“India is most tolerant in the world” Says Naidu
NEW DELHI : In an apparent response to the outgoing Vice President Hamid Ansari’s remarks on Muslim insecurity, the Vice President elect, M. Venkaiah Naidu said that India is the most tolerant country while also adding that people try to use minority issue for political purposes. A day before his swearing-in ceremony, Naidu also said that the agenda of politics should be development.
“India is the most tolerant country. Indian ethos is of mutual respect for each other. People try to use minority issues for political purposes,” he said. Naidu Thursday rejected as “political propaganda” the view that there is a sense of insecurity among minorities in the country, apparently rebutting Vice-President Hamid Ansari’s remarks.
Though Mr. Naidu did not name anyone, his comments are seen as a response to Mr. Ansari’s remarks in a TV interview that there is unease and a sense of insecurity among Muslims in the country, and that “ambience of acceptance” is now under threat. “Some people are saying minorities are insecure. It is a political propaganda. Compared to the entire world, minorities are more safe and secure in India and they get their due told Mr Naidu.
He disagreed with the view that there is growing intolerance, saying Indian society is the most tolerant in the world because of its people and civilisation. There is tolerance and that is why democracy is so successful, he said. The former BJP president also cautioned against creating divide in the nation by singling out one community, saying it will draw adverse reaction from others. “If you single out one community, other communities will take it otherwise. That is why we say all are equal. Appeasement of none, justice for all,” the 68-year-old leader said.
Noting that India’s uniqueness is its unity in diversity, he said sarva dharm sadbhav and secularism is in the mind and blood of India. “India is secular not because of political leaders but because of its people and civilisation.” Mr. Ansari’s remarks came in the backdrop of incidents of alleged intolerance and violence by self-proclaimed cow protectors over which the Opposition has attacked the Centre.
Mr Ansari said there is a feeling of unease and a sense of insecurity among Muslims, and the “ambience of acceptance” is under threat.
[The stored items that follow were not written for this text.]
Simulation summary

| Formula | Space group | System | Method | Remark | Result | observed |
|---|---|---|---|---|---|---|
| Ag2Al7Y3 | C2/m | Pb(Al) (6-fold site), 1 in 21 | LDA | - | density of states within about 0.4 eV of the Fermi level 0.352 states/eV per atom | - |
| (11-20)-oriented CoIr3 surface | R-3m | 8.0 Å film | HSE06 | doubtful: it includes the strain energy of another functional's geometry | surface energy 2.97 J/m2 | - |
| (1 1 0)-oriented Ga4PtY surface | Cmcm | 4.1 Å film | HSE06 | doubtful | density of states within about 0.2 eV of the Fermi level 0.372 states/eV per atom | - |
| Hf2Mg2Ti | I4/mmm | V(Hf)^{×}, 25-atom cell | r2SCAN | - | mean outward shift of the defect site's first shell of neighbours 0.011 Å; largest shift of a host atom 0.101 Å | - |
| Ag6InNi3Sb | Cm | - | HSEsol | - | calculated band gap 0.00 eV | - |
| Ag3Al4Ba2Ga | C222 | La(Ba), 1 in 6 | HSE06 | - | substitution energy -0.97 eV | - |
| B4PAsSb2 | R3m | (11-20) surface, 7.0 Å film | PBEsol | - | surface energy 1.32 J/m2 | - |
| (0 0 1)-oriented CaO5Se2 surface | C2/c | 10.7 Å film | HISS | - | calculated band gap 5.60 eV | - |
| Pt2Se5Ta2Te3 | P3m1 | - | SOGGA | - | density of states within about 0.4 eV of the Fermi level 0.422 states/eV per atom | - |
| B-Nb2O5 | C2/c | Fe(Nb), 1 in 8 | DD-RSH-CAM | - | calculated widest gap near the Fermi level 1.820 eV; calculated gap between filled and empty levels 1.820 eV; net spin moment of the cell 3 μB; largest spin moment on one atom 3.878 μB | undoped Nb2O5 (amorphous): band gap = 3.4 eV |
| Pt3Ru2 | R-3m | Au(Pt) (next to 12 Pt), 1 in 21 | HSE06 | doubtful: it includes the strain energy of another functional's geometry | substitution energy 0.38 eV | - |
| (1 1 0)-oriented Al4Co3Cu surface | P2/m | 6.9 Å film | HSE06 | - | calculated band gap 0.00 eV | - |
| K2O5Ti2 | C2/m | S(O) (next to 1 Ti), 1 in 20 | r2SCAN | - | substitution energy 2.45 eV | - |
| (1 0 0)-oriented Bi2Se2Te surface | Immm | 10.6 Å film | PBEsol | - | ionization potential 5.08 eV | - |
| ScHfAu4 | P4/mmm | - | HSE06 | - | calculated band gap 0.00 eV | - |
| (1 1 0)-oriented Pt8Ru surface | I4/mmm | 5.9 Å film | r2SCAN | - | work function 5.65 eV | - |
| MnAl | Pm-3m | - | HISS | - | density of states within about 0.4 eV of the Fermi level 0.285 states/eV per atom; spin polarisation near the Fermi level -53.35 %; largest spin moment on one atom 3.920 μB | MnAl (τ, P4/mmm): ordered moment = 1.94 μB (for Mn) |
| Hg4MgTe5 | Cm | Bi(Te) (site 5 of 5), 1 in 15 | HSE06 | - | calculated widest gap near the Fermi level 0.314 eV; calculated gap between filled and empty levels 0.000 eV | - |
| CGaHf3 | Cmcm | Hf(i)^{×}, 30-atom cell, from the pure elements | LDA | doubtful: it includes the strain energy of another functional's geometry | formation energy 4.15 eV | - |
| AuIn2NiPd | P3m1 | Au(Ni)^{×} (next to 1 Au, 7 In and 3 Ni), 30-atom cell, from the pure elements | PET-OMat-S (machine-learned potential) | - | formation energy -0.12 eV | - |
| AlDyZn | P-62m | - | PBEsol | - | density of states within about 0.4 eV of the Fermi level 2.016 states/eV per atom; spin polarisation near the Fermi level -76.27 %; largest spin moment on one atom 4.673 μB | - |
| In2Ga6Se7S | Cm | - | HSE06+D3 | - | volume 26.0 Å³/atom | - |
| HfV2MoO6 | R3 | - | MS2 | - | largest spin moment on one atom 1.913 μB | - |
| Y2Pt6P | R-3m | (0001) surface, 22.7 Å film | r²SCAN+SOC | - | work function 4.75 eV | - |
| TiVO4 | C2221 | (110) surface, 4.6 Å film | HSEsol | - | largest spin moment on one atom 0.801 μB | - |
| (1 0 0)-oriented AuBaIn3 surface | I4mm | 4.7 Å film | PBEsol | - | work function 3.65 eV | - |
| C7Ta6W | C2/m | - | LDA | - | density of states within about 0.4 eV of the Fermi level 0.349 states/eV per atom | - |
| (0 0 1)-oriented Si6TiV2 surface | C222 | 19.1 Å film | r²SCAN+D3(BJ)-ATM | - | work function 4.22 eV | - |
| Ge3Ir4La2Ti | P-4m2 | - | r²SCAN+SOC | doubtful: the average over energy may be far from the value at the Fermi level itself, and can even change the other way | density of states within about 0.4 eV of the Fermi level 0.606 states/eV per atom | - |
| (1 0 0)-oriented Ca2CuF8 surface | C2/m | 8.9 Å film | PBEsol+D3(BJ) | - | ionization potential 7.00 eV | - |
| MgAl2Se3S | Cm | - | r2SCAN | - | shear modulus (Hill average) 21.59 GPa; Young's modulus (Hill average) 55.51 GPa; energy of mixing from MgAl2Se4 and MgAl2S4 in the I-42m structure 4.205 meV/atom; Poisson's ratio (Hill average) 0.286; longitudinal speed of sound in a polycrystal 4.613 km/s; transverse speed of sound in a polycrystal 2.526 km/s | - |
| YLuO3 | R3c | - | SevenNet-0+D3(BJ) (machine-learned potential) | - | elastic constant C44 68.82 GPa; Poisson's ratio (Hill average) 0.313; longitudinal speed of sound in a polycrystal 5.602 km/s; transverse speed of sound in a polycrystal 2.922 km/s; elastic Debye temperature 404.0 K | - |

He also said he had spoken to Prime Minister Narendra Modi and other ministers about “intolerance”.”Unfortunately, some people are trying to blow it out of proportion and trying to defame India, raising it to national forum,” he added.
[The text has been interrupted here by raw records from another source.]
DFT results

Compound	Symmetry	Theory	Remark	Result	measured
PbI2/GeSe bilayer	-	r2SCAN+rVV10 with HSE06 band edges	-	CBO (top layer − the bottom layer) -1.08 eV	-
RuAl(100)/PbCl2(101), fit 2	-	r2SCAN+rVV10	-	minimum interfacial distance 2.38 Å; interfacial dipole shift -0.208 eV	-
AgInSe2(101) on top of InGaSb2(100) [zincblende (110)], fit 2	-	r2SCAN+rVV10 with HSE06 band edges	-	VBO (film − the substrate) -0.863 eV; CBO (film − the substrate) -0.0934 eV	-
Li2HfF6	P-31m	r2SCAN	-	bulk modulus 67 GPa	-
NdAlO3(11-20)/BaNb2O6(010)	-	r2SCAN+rVV10	-	work of separation W_sep 1.76 J/m2; minimum interfacial distance 1.81 Å; interfacial dipole shift 0.293 eV	-
MgPd(110)/FePt(100)	-	r2SCAN+rVV10	-	work of separation W_sep 3.33 J/m2; minimum interfacial distance 2.58 Å; contact potential Vc -0.456 eV	-
Ir(111) deposited on Sc2O3(110)	-	r2SCAN+rVV10	this method failed a lab check: a work of adhesion's change between two substrates	work of separation W_sep 1.54 J/m2; work of adhesion Wad (at most 2γ_metal) 1.54 J/m2; Young's contact angle 118 degrees	-
monolayer PtS2 on NbSe2	-	r2SCAN+rVV10	-	unrelaxed work of adhesion 0.331 J/m2; vertical separation dz at the interface 3.05 Å; work function Φ of the contact 5.80 eV; VL shift on addition of the two-dimensional layer -0.0845 eV	-
SrZn2P2(0001)/CdAs2O6(10-10)	-	r2SCAN+rVV10	-	work of separation W_sep 0.818 J/m2; minimum interfacial distance 1.65 Å; interfacial dipole shift -1.58 eV	-
Hf(0001)/hexagonal MoTe2(0001) Schottky contact	-	r2SCAN+rVV10 with HSE06 band edges	this method failed a lab check: a barrier's change between two metals on one substrate	Schottky barrier Φn 0.498 eV; Schottky barrier Φp 0.710 eV	-
BaTiO3/BiScO3 interface, strained to AgNbO3 (001)	-	a dielectric-dependent hybrid with spin–orbit coupling	this method failed a lab check: barrier for electrons	CBO (second layer − the first layer) 1.25 eV	-
monolayer MoSSe (S side down)/ZrC(100)	-	r2SCAN+rVV10	-	unrelaxed work of adhesion 0.642 J/m2; vertical separation dz at the interface 2.97 Å; work function Φ of the contact 4.01 eV; VL shift on addition of the two-dimensional layer -0.165 eV	-
AgInSe2(110)/LaYO3(100)	-	r2SCAN+rVV10	-	work of separation W_sep 1.08 J/m2; minimum interfacial distance 2.07 Å; interfacial dipole shift 1.04 eV	-
Cu(100)/SnF4(001)	-	r2SCAN+rVV10	this method failed a lab check: work of separation	work of separation W_sep 0.605 J/m2	-
Dy/GaAs(001)	-	r2SCAN with HSE06 band edges	this method failed a lab check: a barrier's change between two contacts on one III–V crystal; this method failed a lab check: a barrier's change between two nitrides or other such compounds on Si or Ge; 4f levels left out	Schottky barrier Φn 0.283 eV; Schottky barrier Φp 0.943 eV	Dy on GaAs: Schottky barrier for electrons 0.85 eV (single crystal, (100) face, n-type, I-V)
Mg0.125Zn0.875O/ZnO on GaN(0001)	-	HSE06 with spin–orbit coupling	this method failed a lab check: barrier for holes	VBO (first layer − the second layer) -0.106 eV	-
Mg2Si(110) on top of rhombohedral LaAlO3(10-14)	-	r2SCAN+rVV10 with HSE06 band edges	-	VBO (film − the substrate) 4.25 eV; CBO (film − the substrate) -0.458 eV	-
NbSi2(10-10)/AgInSe2(101) Schottky contact	-	r2SCAN+rVV10 with HSE06 band edges	this method failed a lab check: a barrier's change between two metals on one substrate	Schottky barrier Φn -0.0220 eV; Schottky barrier Φp 0.905 eV	-
Mg(10-11)/CrSi2(10-10)	-	r2SCAN+rVV10	-	minimum interfacial distance 2.60 Å; interfacial dipole shift 0.198 eV	-
film of Al3Tc on a-ZrO2	-	r2SCAN	a learned potential made the glass; this method failed a lab check: effective work function on HfO₂	effective workfunction Φ_eff 3.67 eV	-
CoSi2/InAlP2(001)	-	r2SCAN with HSE06 band edges	this method failed a lab check: a barrier's change between two contacts on one III–V crystal; this method failed a lab check: a barrier's change between two nitrides or other such compounds on Si or Ge	Schottky barrier Φn 1.19 eV; Schottky barrier Φp 1.04 eV	-
Y/CdZnTe2(001)	-	r2SCAN with HSE06 band edges	this method failed a lab check: a barrier's change between two contacts on one III–V crystal; this method failed a lab check: a barrier's change between two nitrides or other such compounds on Si or Ge	Schottky barrier Φn -0.0112 eV; Schottky barrier Φp 1.49 eV	-
Im-3m Nb(100) on Pbca HfO2(010)	-	r2SCAN+rVV10 with HSE06 band edges	this method failed a lab check: a barrier's change between two metals on one substrate	Schottky barrier Φn 1.20 eV; Schottky barrier Φp 4.81 eV	-
P63mc ZnO(0001)A on R-3m AgScO2(0001)	-	r2SCAN+rVV10	-	work of separation W_sep 1.71 J/m2; minimum interfacial distance 2.06 Å; interfacial dipole shift 1.25 eV	-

DFT results

| Crystal | Space group | System | experiment | Functional | Remark | Result |
|---|---|---|---|---|---|---|
| Ca2 Ge1 | Fm-3m | ε_biax = +1.5% in the (001) plane | - | DFT (PBE) | - | energy relative to the unstrained structure 3.498 meV atom⁻¹; mean in-plane stress σ∥ (positive = tensile) 1.267 GPa |
| B1 PbS | - | [001] axis strained by +2.4%, remaining dimensions unchanged | unstrained PbS (NaCl type, Fm-3m): band gap 0.42 eV (300 K, direct) | rev-vdW-DF2 | - | calculated energy gap 0.5 eV |
| Al1 B1 N2 | R3m | - | - | DFT (PBE) | - | lattice parameter a 2.866 Å; c-axis lattice parameter 14.06 Å; volumetric mass density 3.276 g/cm³; mean nearest-neighbor separation 1.650 Å; shortest center-to-vertex distance in the Al coordination polyhedron 1.814 Å; longest Al–X distance (X = first-shell neighbor) 1.888 Å |
| Cu1 Pb1 S2 | P4/mmm | - | - | MACE-MPA-0 (machine-learned potential) | - | average volume per atom 21 A^3/atom |
| GeSiS4 | I-4 | +2.4% uniaxial strain along [110] | - | HSE06 hybrid DFT | - | calculated minimum direct band gap 3.696 eV |
| S1 Te1 Zn2 | R3m | uniaxial strain ε = +1.5% along [0001] | unstrained ZnS0.5Te0.5 (alloy): band gap 2.36 eV | r2SCAN meta-GGA | - | calculated energy gap 0.7 eV |
| CoCu | R-3m | - | - | PET-OMat-S (machine-learned potential) | without LO-TO splitting | highest-frequency Γ mode without LO–TO splitting 270 cm-1 |
| Al1 O4 Sb1 | P3_121 | +3% equibiaxial strain in (0001), other strain components zero | - | DFT (PBE) | - | calculated minimum direct band gap 2.708 eV |
| Pd2Ni2GeSi3 | Pm | -3.6% biaxial strain in the (010) plane | - | DFT (PBEsol) | - | density of electronic states g(E) within roughly 0.2 eV on either side of the Fermi level 0.267 states/eV per atom |
| Al2 Ti1 | Cmmm | uniaxial strain ε = +1.2% along [100] | - | DFT (PBE) | - | lowest ω_opt(Γ) (< 0 if imaginary) 206.0 cm-1 |
| Ba2RuNbO6 | Fm-3m | - | - | DFT (PBE) | - | density of electronic states g(E) within roughly 0.2 eV on either side of the Fermi level 0.344 states/eV per atom; DOS spin polarization near EF -84.86 %; largest local magnetic moment (spin contribution) 0.761 μ_B |
| B4 W1 | Immm | ε_biax = +1.5% in the (001) plane | unstrained B4 W1 (P63/mmc): volume 7.42 Å³/atom (diffraction) | r2SCAN meta-GGA | - | average volume per atom 9 A^3/atom |
| O5 Ta2 | Cmmm | +1% equibiaxial strain in (100), other strain components zero | - | r2SCAN meta-GGA | - | mean nearest-neighbor separation 1.948 Å; shortest center-to-vertex distance in the O coordination polyhedron 1.914 Å; longest O–X distance (X = first-shell neighbor) 2.230 Å |
| Lu1 O7 Sc1 Si2 | C2 | [100] axis strained by -2.25%, remaining dimensions unchanged | - | DFT (PBE) | doubtful | energy relative to the unstrained structure 6.146 meV atom⁻¹ |
| Pt2 Ru3 | I4/mmm | ε_biax = -0.8% in the (001) plane | - | DFT (PBE) | - | average volume per atom 14 A^3/atom |
| CoSe | Fm-3m | at 3 GPa | CoSe (P63/mmc) at ambient pressure: volume 15.12 Å³/atom (diffraction) | DFT (PBEsol) | - | average volume per atom 14 A^3/atom |
| Cd2 Mg1 P2 | P-3m1 | under 6 GPa | - | PET-OMat-S (machine-learned potential) | - | average volume per atom 19 A^3/atom |
| Ba2SrTi3O9 | Cmmm | +2.4% uniaxial strain along [100], other dimensions held | - | SevenNet-l3i5 (machine-learned potential) | - | energy relative to the unstrained structure 6.629 meV atom⁻¹; σ (uniaxial, tension positive) 6.739 GPa |
| hexagonal diamond Si | P63/mmc | - | Si (diamond, Fd-3m): bulk modulus 99 GPa | DFT-LDA | - | incompressibility 97 GPa |
| CsCl-type PdAl | - | under 10 GPa | - | MEAM (force field) | without LO-TO splitting | highest-frequency Γ mode without LO–TO splitting 286 cm-1 |
| Ga2Al4PAs5 | Cm | - | - | MACE-MPA-0 (machine-learned potential) | - | shear modulus (VRH average) 34.48 GPa; modulus of elasticity (Hill average) 90.43 GPa; polycrystalline Poisson's ratio ν (Hill average) 0.311; hardness (Vickers, empirical estimate) 5.206 GPa; polycrystalline P-wave velocity 5.677 km s⁻¹; aggregate shear-wave velocity VS 2.971 km s⁻¹ |
| ScMo2Cr | P2/m | - | - | SevenNet-0 (machine-learned potential) | - | average volume per atom 16 A^3/atom |
| CsMnI3 | P63/mmc | +2.4% shear strain between [1-100] and [0001] | unstrained CsMnI3 (P63/mmc): ordered moment 3.7 μB (powder, for Mn, neutron diffraction) | DFT (PBE) | - | largest local magnetic moment (spin contribution) 4.224 μ_B; energy relative to the unstrained structure 0.067 meV atom⁻¹; shear stress τ 0.020 GPa |
| Nb | Fm-3m | - | Nb (phase not stated): band gap 0 eV (a metal, no gap) | SCAN | - | calculated energy gap 0.0 eV |
| PbSi | I-4m2 | - | - | DFT (PBEsol) | - | density of electronic states g(E) within roughly 0.2 eV on either side of the Fermi level 0.462 states/eV per atom; mean magnitude of the group velocity on the Fermi surface 12.06 10⁵ m/s |
| chalcopyrite AgGaS2 | I-42d | under 1 GPa | AgGaS2 (I-42d) at ambient pressure: band gap 2.75 eV (298 K) | HSE06 hybrid DFT | - | calculated minimum direct band gap 2.226 eV |
| Mo2Ru3 | R-3m | +1% biaxial strain in the (10-10) plane | - | PW91 | - | density of electronic states g(E) within roughly 0.2 eV on either side of the Fermi level 1.246 states/eV per atom |
| I1 P1 Pb1 Sr1 | R3m | - | - | DFT (PBEsol) | - | calculated minimum direct band gap 1.561 eV |
| Hf1 O4 Zr1 | I-4m2 | shear strain of +4.5% between the [110] and [001] directions | - | PET-OMat-S (machine-learned potential) | - | energy relative to the unstrained structure 2.449 meV atom⁻¹; shear stress τ 1.171 GPa |
| Cd3 O10 S3 | P2_1 | - | - | HSE06@PBE | - | calculated energy gap 5.0 eV |
| ScGa3N4 | P-6m2 | at 6 GPa | - | DFT-LDA | - | average volume per atom 11 A^3/atom |
| Cu2 Ti1 V1 | Pmm2 | - | - | DFT (PBE) | - | E_f 0.1 eV/atom |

This came after outgoing vice-president Hamid Ansari asserted that “there is a feeling of unease and a sense of insecurity among the Muslims in the country.” In his last interview on Wednesday, before demitting the office, Ansari said that the Muslims in the country were experiencing a “feeling of unease
“A sense of insecurity is creeping in as a result of the dominant mood created by some and the resultant intolerance and vigilantism,” Ansari said, in an interview to Rajya Sabha TV. He referred to incidents of lynching and alleged killings as a “breakdown of Indian values, breakdown of the ability of the authorities at different levels in different places to be able to enforce what should be normal law enforcing work and over all the very fact that Indianness of any citizen being questioned is a disturbing thought.”